Nelson Peltz Is Still Scaring Companies
Mark Fetting, chief executive officer of Legg Mason, was out of time. His biggest investor, Nelson Peltz, had watched for three years as Fetting struggled to increase profit at the Baltimore-based money manager—home to onetime star manager Bill Miller—and halt $135 billion in fund redemptions. At Peltz’s behest, Fetting cut costs by as much as $150 million a year and bought back at least $1 billion in stock. Still, Legg Mason shares hadn’t gained much since Peltz’s hedge fund bought its stake in mid-2009. With a standstill agreement set to end in November, allowing Peltz to raise his holdings from 11 percent or propose a slate of directors, Fetting quit on Sept. 11. “Patience was clearly running out,” says Jeff Hopson, an analyst at Stifel Nicolaus. “The odds of a dramatic corporate change have increased at Legg Mason.”

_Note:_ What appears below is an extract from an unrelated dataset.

Computed values

We ran PBE+D3(BJ) on BiNaS2 in Fdd2 (remark: doubtful) and found that its ΔE (vs. P4/mmm phase) is -70.00 meV/atom. We ran MACE-MPA-0 (machine-learned potential) on Ba2ZrTiO6 in P4/mmm (started as Pmm2) and found that its ΔE (vs. P4/mmm phase) is 0.00 meV/atom. We ran MACE-MPA-0 (machine-learned potential) on O6RuSr2Zr in I4/m and found that its ΔE (vs. P4/mmm phase) is -49.47 meV/atom. When CaO6PbZr2 in P4mm is calculated with DFT (PBE) (remark: doubtful: it includes the strain energy of another functional's geometry), the ΔE (vs. P4/mmm phase) is -44.99 meV/atom. We ran LDA (VWN) on TiW in Cmmm (remark: doubtful: it includes the strain energy of another functional's geometry) and found that its ΔE (vs. P4/mmm phase) is -184.1 meV/atom. When CuNi in Pm-3m is calculated with r2SCAN meta-GGA (remark: doubtful: it includes the strain energy of another functional's geometry), the ΔE (vs. P4/mmm phase) is 36.67 meV/atom. We ran SevenNet-l3i5 (machine-learned potential) on CdHgSe2 in P4/mmm (started as Amm2) and found that its ΔE (vs. P4/mmm phase) is 0.00 meV/atom. We ran MACE-MPA-0 (machine-learned potential) on NaLaTi2O6 in Imm2 and found that its ΔE (vs. P4/mmm phase) is 11.24 meV/atom.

DFT results

In experiments on ZnTe (cubic, F-43m), the electron affinity is 3.53 eV (298 K). According to PBE0@PBE, the (10-10) surface of wurtzite ZnTe (P63mc) (3.7 Å film) has an EA of 2.5 eV. At the r2SCAN meta-GGA level, the tetragonal B2Te5 (100) surface (I4/m, tetragonal) (11.5 Å film) shows an EA of 4.5 eV.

Thirty-five years after doing his first acquisition, Peltz, 70, is still shaking up boardrooms. A billionaire and father of 10 children ranging in age from 9 to 49, Peltz made his first fortune in the 1980s, doing leveraged buyouts financed by high-yield bonds sold by Michael Milken of Drexel Burnham Lambert. He is one of the last corporate raiders of that era still active, though he now takes minority stakes in companies and does not use borrowed money. Milken client T. Boone Pickens mostly trades oil and energy stocks these days. Saul Steinberg is out of the game. Another Milken client, Carl Icahn, returned his outside investors’ money in early 2011.